Mark Treneer (Milne & Lyall, Bridport) for the appellant; Jeremy Griggs (Clarke Wilmott & Clarke, Crewkerne) for the respondents; Richard Drabble (Treasury Solicitor) as amicus curiae.

Insurance

Diggens & anr v Sun Alliance and London Insurance plc; CA (Nourse, Evans LJJ, Sir Roger Parker); 29 July 1994.

The right given to an insurer to avoid the policy in the case of a fraudulent claim, or to refuse liability for that particular claim whilst leaving the contract otherwise intact, gave him a unique benefit so far as English law was concerned. He was under a contractual liability to pay the amount of a proper claim, but he was free to avoid even that liability if the claim was dishonestly exaggerated or otherwise tainted with fraud. Unless any resulting special damage had occurred in a particular case, he received that benefit even though the fraud or attempted fraud had not caused him to suffer any loss.
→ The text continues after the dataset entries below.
Computed values

In3YBr6 (space group P2_1/c); r2SCAN+rVV10; minimum yttrium–bromine bond distance d_min: 2.79 angstrom; minimum indium–bromine bond distance d_min: 3.15 angstrom
Al2AuIr2CoTi2 (space group P-4m2); r2SCAN; minimum titanium–cobalt bond distance d_min: 2.60 angstrom; minimum titanium–iridium bond distance d_min: 2.60 angstrom; minimum cobalt–aluminum bond distance d_min: 2.62 angstrom; minimum iridium–aluminum bond distance d_min: 2.62 angstrom; minimum gold–aluminum bond distance d_min: 2.70 angstrom
MoAg3Br6Cl2 (space group C2/m); r2SCAN+U+rVV10; minimum silver–chlorine bond distance d_min: 2.49 angstrom; minimum molybdenum–bromine bond distance d_min: 2.60 angstrom
CoSc2As (space group Amm2); r2SCAN; minimum cobalt–arsenic bond distance d_min: 2.53 angstrom; minimum scandium–cobalt bond distance d_min: 2.68 angstrom
Cs2ThBr4Cl2 (space group C2/m); r2SCAN+rVV10; minimum thorium–chlorine bond distance d_min: 2.66 angstrom; minimum thorium–bromine bond distance d_min: 2.84 angstrom; minimum cesium–chlorine bond distance d_min: 3.67 angstrom
RaYb2CoO5 (space group Immm); r2SCAN+U; minimum cobalt–oxygen bond distance d_min: 1.88 angstrom; minimum ytterbium–oxygen bond distance d_min: 2.22 angstrom; minimum radium–oxygen bond distance d_min: 2.89 angstrom
CoBi2O6 (space group P321); r2SCAN+U; minimum cobalt–oxygen bond distance d_min: 1.89 angstrom; minimum bismuth–oxygen bond distance d_min: 2.10 angstrom
Y3Ir2Al3 (space group Pnma); r2SCAN; minimum iridium–aluminum bond distance d_min: 2.47 angstrom; minimum yttrium–iridium bond distance d_min: 2.90 angstrom; minimum yttrium–aluminum bond distance d_min: 2.99 angstrom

The rule was underpinned by considerations of justice and sound business policy, but if the insurer relied upon it, the same considerations meant that he should be required to plead the allegation of fraud with proper particularity and to prove those allegations to the necessary high standard of proof.

In this case, the defendant insurers failed to prove allegations that a building subsidence insurance claim by the plaintiff was fraudulent, and their counterclaim for repayment of sums already paid, on the ground of mistake, also failed.
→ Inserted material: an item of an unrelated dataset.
DFT (PBEsol) run on Ga2S3 monolayer (α-In2Se3 prototype), -1% in-plane biaxial strain, relaxed starting from a polar phase, metal coordination number 4 in the lower sublayer and 6 in the upper (remark: not checked against measurements) finished: unit cell length a = 3.551 Å, vertical distance between the topmost and bottommost atoms = 5.95 Å, height of the middle anion above the metals' mean = 0.331 Å, vertical 2D polarization (up is positive) = -13.30 pC/m, electrostatic potential difference (top vacuum minus bottom vacuum) = -1.502 V, mean in-plane 2D stress (positive if tensile) = -1.54 N/m
HISS run on Cl_O in amorphous In-Ga-Zn-O (In:Ga:Zn = 1:1:2), O site, original bond lengths In–O 2.04 Å, Zn–O 2.07 Å, Zn–O 2.10 Å, In–O 2.17 Å (remark: a learned potential made the glass; not checked against measurements; one site in one model; includes a lasting rearrangement of the glass) finished: energy of reaction of ½Cl2 with the oxygen vacancy of charge 0 to give a filled site of charge +1 (Fermi level at the bottom of the conduction band, negative if energetically favourable) = -2.04 eV, energy of reaction of ½Cl2 with the oxygen vacancy of charge +2 to give a filled site of charge +1 (Fermi level at the bottom of the conduction band, negative if energetically favourable) = -4.10 eV
r2SCAN meta-GGA run on amorphous InGaZnO4, In atom (neighbours O at 2.03, 2.10, 2.13, 2.13 and 2.30 Å; nearest metal Ga at 2.89 Å; 2.46 Å from the defect) at interstitial H (charge +1; as a hydroxyl; nearest metals In at 2.5 Å, Ga at 2.5 Å, Zn at 2.5 Å, In at 2.5 Å and In at 3.0 Å) (remark: such values missed their lab check, which had only other elements; a learned potential made the glass) finished: indium-115 quadrupolar coupling C_Q = 219 MHz, η_Q = 0.40
r2SCAN+rVV10 + harmonic transition-state theory run on O vacancy near the interface of amorphous HfO2 on monolayer MoS2, 3.1 Å into the amorphous HfO2 from interface 1, total charge +1, reaction: H in the O vacancy → the vacancy + H on a nearby anion (remark: one path at one site in one model; only H's modes are counted; no tunnelling; not checked against measurements) finished: H/D KIE for the forward step at 125 °C = 1.7, H/D KIE for the forward step at 400 °C = 1.5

The plaintiff in person; Patrick Twigg QC, Jeremy Stuart- Smith (Davies Arnold Cooper) for the defendants.

Set-off

Aectra Refining and Marketing Inc v Exmar NV; CA (Hirst, Hoffmann LJJ); 22 July 1994.

A cross-claim for a liquidated debt constituted a valid legal set-off notwithstanding that disputed issues as to quantum were raised by the defence. However, it was of the essence of independent set-off in English law that the defendant should be entitled to have the merits of his cross-claim tried by the court in which he had been impleaded. If, therefore, the defendant was faced with a procedural bar to having his claim determined, for example, because he had agreed to the jurisdiction of another tribunal, he could not assert an independent set-off.

Angus Glennie QC, Karen Maxwell (Lawrence Graham) for the appellant; Richard Southern (Middleton Potts) for the respondent.